Of course, access to the global market is possible even in small countries – in Finland, for example, many startups accessed the global market via Nokia – but it is still easier to start a global company from a big Western tech hub, especially from Silicon Valley, than from Bratislava or even Moscow.
Why is private capital so scarce in the region?
Usually private capital comes with a certain level of historic maturity. In the early 1970s, private capital in Silicon Valley amounted to some $100 million vs $2 billion of state investment. In the end of last decade, state investments was around $4 billion and private grew to over $35 billion. And in Israel, the VC boom didn’t occur before the mid 1990s.
Maturity means such things as success stories and a developed ecosystem, which attract investors.

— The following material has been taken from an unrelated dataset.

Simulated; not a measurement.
{"formula": "C28H26Mn2N4O10", "space_group": "P-1", "property": "relaxed structure and formation energy", "method": {"name": "r²SCAN+rVV10", "program": "dft", "known_error": "On molecular and organic crystals with hydrogen in our tests, none with a Hubbard U, it put 14 formation energies 0.1 eV per atom below their measured enthalpies, and made volumes 5% too small, on average. Its competing phases and elements may have used one too. Put on one zero, their energies agreed within 0.13 meV per atom in nine of ten, but about one magnetic run in fifty ended in another state."}, "notes": ["The hull is built from a list of measured and predicted phases of these elements, in the same method. Most of those were relaxed by a learned potential and then loosely by DFT, which in a few left the potential's cell as it was.", "The formula unit of a net moment is MnC₁₄O₅N₂H₁₃.", "In our tests the cohesive energies of 22 transition metals missed by 0.4 eV per atom on average, and a compound carries its elements' errors in proportion.", "The formation energy leaves out zero-point energy, which matters with so much hydrogen.", "An organic compound can lie far above the hull and still keep, since its bonds change only over high barriers.", "The groups are judged by their atoms' distances, and leave out bonds to metals.", "A label such as N1 counts that element's sites, in the structure's order.", "The formation energy is relative to N₂ molecules, H₂ molecules, antiferromagnetic δ-Mn (lower in r²SCAN+rVV10 than its usual form), graphite and O₂ molecules.", "Our list of phases has no other structure of this formula, so none was compared.", "Without a U, the gap in r²SCAN+rVV10 of a compound with moments on an open d shell can be several times too narrow.", "r²SCAN+rVV10 can choose the wrong magnetic order, or give one to a crystal that really has none."], "caution": "Some of these results are doubtful; see the notes after them.", "structure": {"cell": {"a": 7.525, "b": 9.782, "c": 10.409, "alpha": 77.48, "beta": 67.97, "gamma": 67.88}, "sites": [["N", "2i", 0.1022, 0.0763, 0.1817], ["N", "2i", 0.3926, 0.8396, 0.0638], ["H", "2i", 0.0795, 0.8169, 0.6404], ["H", "2i", 0.167, 0.5847, 0.025], ["H", "2i", 0.1004, 0.206, 0.8543], ["H", "2i", 0.1364, 0.4902, 0.6725], ["H", "2i", 0.1565, 0.3711, 0.4172], ["H", "2i", 0.1613, 0.0825, 0.4812], ["H", "2i", 0.265, 0.5933, 0.7641], ["H", "2i", 0.3081, 0.5081, 0.5052], ["H", "2i", 0.2925, 0.4149, 0.1644], ["H", "2i", 0.314, 0.0221, 0.7653], ["H", "2i", 0.38, 0.9517, 0.4539], ["H", "2i", 0.4337, 0.2091, 0.3266], ["H", "2i", 0.4127, 0.369, 0.9109], ["Mn", "2i", 0.2645, 0.8682, 0.2862], ["C", "2i", 0.0484, 0.6706, 0.3841], ["C", "2i", 0.0431, 0.8079, 0.7525], ["C", "2i", 0.091, 0.6779, 0.9655], ["C", "2i", 0.0743, 0.4236, 0.5145], ["C", "2i", 0.0603, 0.2031, 0.9657], ["C", "2i", 0.1445, 0.683, 0.822], ["C", "2i", 0.1542, 0.0809, 0.0425], ["C", "2i", 0.2216, 0.4371, 0.5754], ["C", "2i", 0.313, 0.9484, 0.9772], ["C", "2i", 0.3732, 0.2896, 0.6047], ["C", "2i", 0.3756, 0.934, 0.8355], ["C", "2i", 0.4017, 0.3102, 0.1265], ["C", "2i", 0.4809, 0.197, 0.2165], ["C", "2i", 0.4686, 0.2863, 0.987], ["O", "2i", 0.0502, 0.7815, 0.431], ["O", "2i", 0.1468, 0.6372, 0.2632], ["O", "2i", 0.2472, 0.9892, 0.4387], ["O", "2i", 0.389, 0.1772, 0.5564], ["O", "2i", 0.4755, 0.2912, 0.6776]], "relaxed_in": "r²SCAN+rVV10", "before_relaxation": {"source": "a measured one from the Crystallography Open Database", "space_group": "P-1", "cell": {"a": 7.702, "b": 9.705, "c": 10.387, "alpha": 79.4, "beta": 72.33, "gamma": 68.93}, "sites": [["N", "2i", 0.1052, 0.0532, 0.1775], ["N", "2i", 0.3901, 0.8218, 0.0684], ["H", "2i", 0.0795, 0.8399, 0.6675], ["H", "2i", 0.1125, 0.6075, 0.0223], ["H", "2i", 0.1321, 0.1974, 0.8699], ["H", "2i", 0.1428, 0.4807, 0.6686], ["H", "2i", 0.1466, 0.379, 0.4285], ["H", "2i", 0.185, 0.06, 0.457], ["H", "2i", 0.2173, 0.624, 0.7881], ["H", "2i", 0.2723, 0.513, 0.5257], ["H", "2i", 0.3176, 0.4121, 0.1478], ["H", "2i", 0.3408, 0.0015, 0.7832], ["H", "2i", 0.363, 0.944, 0.445], ["H", "2i", 0.4253, 0.2142, 0.2994], ["H", "2i", 0.4316, 0.3819, 0.9191], ["Mn", "2i", 0.2599, 0.8436, 0.2918], ["C", "2i", 0.0354, 0.6763, 0.3967], ["C", "2i", 0.0362, 0.8321, 0.7616], ["C", "2i", 0.0571, 0.6928, 0.9718], ["C", "2i", 0.074, 0.4231, 0.5146], ["C", "2i", 0.0874, 0.1914, 0.9639], ["C", "2i", 0.1204, 0.7024, 0.833], ["C", "2i", 0.1664, 0.064, 0.0422], ["C", "2i", 0.2144, 0.4411, 0.5816], ["C", "2i", 0.3215, 0.9331, 0.9801], ["C", "2i", 0.3741, 0.2985, 0.6038], ["C", "2i", 0.3883, 0.9226, 0.8427], ["C", "2i", 0.4072, 0.323, 0.1169], ["C", "2i", 0.4734, 0.2063, 0.2065], ["C", "2i", 0.4776, 0.3042, 0.9802], ["O", "2i", 0.035, 0.7849, 0.4492], ["O", "2i", 0.1319, 0.6495, 0.2793], ["O", "2i", 0.2626, 0.987, 0.4247], ["O", "2i", 0.3882, 0.1834, 0.5597], ["O", "2i", 0.482, 0.3086, 0.6693]]}}, "values": {"formation_energy_eV_per_atom": -0.394, "energy_above_hull_meV_per_atom": 168, "cohesive_energy_eV_per_atom": 5.13, "band_gap_eV": 1.14, "gap_is_direct": false, "least_direct_gap_eV": 1.28, "density_g_per_cm3": 1.74, "volume_Å3_per_atom": 9.36, "magnetic_order": "ferromagnetic", "kind_of_order_is_decided_in_this_method": false, "net_moment_μB_per_formula_unit": 5.0, "covalent_groups_of_non_metals_per_formula_unit": {"C10H8N2": 2, "C8H6O8": 1, "H2O": 2}, "dimensions_of_bonding": 1, "is_polar": false, "nearest_neighbours_Å": {"H–O": 0.98, "H–C": 1.08, "C–O": 1.24, "N–C": 1.34, "Mn–O": 2.06}, "neighbours": {"N1 and N2": "2 C at 1.34 to 1.35 Å (119° apart) and 1 Mn at 2.18 to 2.23 Å", "H1, H2, H3, H4, H5, H7, H8, H9, H10, H12 and H13": "1 C at 1.08 to 1.10 Å", "H6 and H11": "1 O at 0.98 to 0.99 Å, facing 1 O at 1.70 to 1.73 Å (O–H···O 153 to 161°)", "Mn": "4 O (3 at 2.06 to 2.12 and 1 at 2.80 Å) and 2 N at 2.18 and 2.23 Å", "C1 and C10": "2 O at 1.24 to 1.29 Å (123 to 125° apart) and 1 C at 1.52 Å", "C2 and C14": "1 H at 1.08 to 1.09 Å, 1 N at 1.34 Å and 1 C at 1.39 Å (N–C–C 122 to 123°)", "C3, C5, C6, C11, C12 and C13": "1 H at 1.08 to 1.09 Å and 2 C at 1.38 to 1.39 Å (C–C–C 118 to 119°)", "C4": "1 H at 1.09 Å and 3 C (2 at 1.52 and 1 at 1.54 Å)", "C7 and C9": "1 N at 1.35 Å and 2 C at 1.39 to 1.47 Å", "C8": "2 H at 1.09 and 1.10 Å (107° apart) and 2 C at 1.52 Å (C–C–C 114°)", "O1 and O5": "1 C at 1.27 to 1.29 Å and 1 Mn at 2.06 to 2.10 Å (C–O–Mn 110 to 131°)", "O2": "1 C at 1.24 Å and 1 Mn at 2.80 Å (C–O–Mn 76°)", "O3": "2 H at 0.98 and 0.99 Å (112° apart) and 1 Mn at 2.12 Å", "O4": "1 C at 1.25 Å"}, "shortest_distances_of_other_pairs_Å": {"Mn–C": 2.77}, "lowest_mixture_of_other_formulas": [{"formula": "NH3·H2O", "space_group": "Pbca", "share_of_atoms": 0.4, "formation_energy_eV_per_atom": -0.675}, {"formula": "C", "share_of_atoms": 0.4}, {"formula": "MnO(OH)", "space_group": "P2_1/c", "share_of_atoms": 0.114, "formation_energy_eV_per_atom": -1.754, "structure_is_from": "the Materials Project"}, {"formula": "H2O", "space_group": "R-3", "share_of_atoms": 0.086, "formation_energy_eV_per_atom": -1.067, "structure_is_from": "the Materials Project"}], "energy_above_that_mixture_meV_per_atom": 168}, "measured": ["Measured at an unlisted temperature: a = 7.702 Å, b = 9.705 Å, c = 10.387 Å, α = 79.40°, β = 72.33° and γ = 68.93° (Liu et al., CrystEngComm, 2008; COD 7201814). The relaxed volume is 4.7% smaller. In the measured cell, the relaxed fractional coordinates put every atom but H within 0.26 Å of its measured place, and every H within 0.43 Å. A measured place of H is often rough, above all where it was found with X-rays, which hardly see H and put it too near the atom that it is bonded to. One Mn atom's 4 nearest O in the measured crystal lie at a mean of 2.22 Å, and in the relaxed one the same atoms lie at a mean of 2.27 Å. Either the calculation or the measurement may be at fault, since published coordinates are often much less sure than the cell."], "notes_on_the_results": {"notes": ["DFT reaches this structure both by itself and after a learned potential has taken the relaxation's first steps. No distortion of lower symmetry was looked for, except any that an order of spins or orbitals brings, so the crystal may be unstable against one.", "Another state ties with parallel spins, which are shown by convention.", "The lowest orders that were compared lie within 1 meV per magnetic atom of each other, so in this method the crystal would order only below about 10 K, if at all, unless other pairs of spins couple more strongly.", "The strongest bonds, judged by their lengths, form chains, and the shortest contact between those is H–O at 1.73 Å. Between atoms other than H it is O–O at 2.67 Å.", "The magnetic order is undecided, since the lowest states are too close to rank with confidence.", "The band gap runs from the top of the valence bands at the zone-boundary point k = (0, 0.5, 0) in the majority spin to the bottom of the conduction bands at the zone-boundary point k = (0, 0.5, 0) in the other. The least direct gap within one spin lies at the zone-boundary point k = (0, 0.5, 0). Here k is in the reciprocal axes of the conventional cell."]}, "run_times": {"relaxation_and_ground_state": ["The learned potential PET-OMat, first guess at the structure, which DFT may not use (70 atoms): 32 s on 4 vCPUs (Intel Xeon).", "r²SCAN+rVV10 single point, 24 runs (spin-polarised): from 12 s (70 atoms, 18 k-points, light settings) to 30 s (140 atoms, 12 k-points, light settings) on 16 vCPUs (AMD EPYC), summing to 8.3 min.", "r²SCAN+rVV10 relaxation, 7 runs (spin-polarised): from 17 s (70 atoms, 12 k-points, 2 steps) to 2.1 min (70 atoms, 18 k-points, 18 steps) on 16 vCPUs (AMD EPYC), summing to 7.8 min.", "r²SCAN+rVV10 single point with band energies, 2 runs (70 atoms, 80 k-points, spin-polarised): 61 s (bands at 15 k-points) and 1.7 min (bands at 76 k-points) on 16 vCPUs (AMD EPYC).", "Together these used 5.1 vCPU-hours."]}}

Another requirement is a certain level of demand on the domestic market, which generates a need for innovation to support the growth of specific segments.
It may sound paradoxical, but fast macroeconomic growth — which most CEE countries have enjoyed over the past 20 years — is not really a positive factor for the development of venture capital. The faster the economy grows, the higher are returns in the traditional sectors – which tend to attract more capital.
Please tell us a bit about your investment activity in the region
Almaz Capital has invested in more than 30 companies over nine years of operations. Our strong believe is that B2B technology companies are usually global vs B2C companies, which are often local. We do not primarily invest in local business opportunities but rather leverage the outstanding local ideas and engineering talent pool to build global businesses.
Our portfolio companies have all their R&D teams in the former Eastern bloc, but the majority of them have their sales and marketing offices in the USA. We have defined several areas of interest — for example, AI and ML, cyber security and data engineering — which correspond to the CEE’s strongest legacy in terms of talents and technologies.
We’ve had eight exits so far: Odin, acquired by Ingram Micro; Plesk acquired by Oakley Capital; Appscotch, acquired by App Annie; nScaled acquired by Acronis; Vyatta, acquired by Brocade; Qik, acquired by Skype; and Yandex, which went public on the NASDAQ in 2011.
Another exit — one of the largest ones — took place in Sept. 2016 with Verizon’s strategic acquisition of Sensity Systems, a startup based in the US and Hungary. Verizon sought to complement its suite of smart city connected solutions. One year before the acquisition, the company had received funding from Cisco, GE, Mohr Davidow Ventures and Acuity.
We have a few regrets associated with our exits as well, like taking cash for a stake in Qik instead of shares in Skype, or not getting a larger stake in Yandex when we had the opportunity to invest more capital.
We have around 25 companies remaining in our current portfolio.
- Alexander “Sasha” Galitsky, Ph. D., is co-founder and managing partner at Almaz Capital Partners, an international venture fund head-quartered in Portola Valley, CA, backed by Cisco Systems, the EBRD and the IFC. A prominent innovator, entrepreneur and investor in the USA and Europe, Mr Galitsky was distinguished by several industry awards and media. He serves the board of directors of several companies, including Acronis, Octonion/PIQ, CarPrice, Jelastic, Parallels, PetCube, StarWind. A former researcher, Mr. Galitsky has over 30 patents for a variety of inventions, including parallel processing, WiFi and VPN security technologies.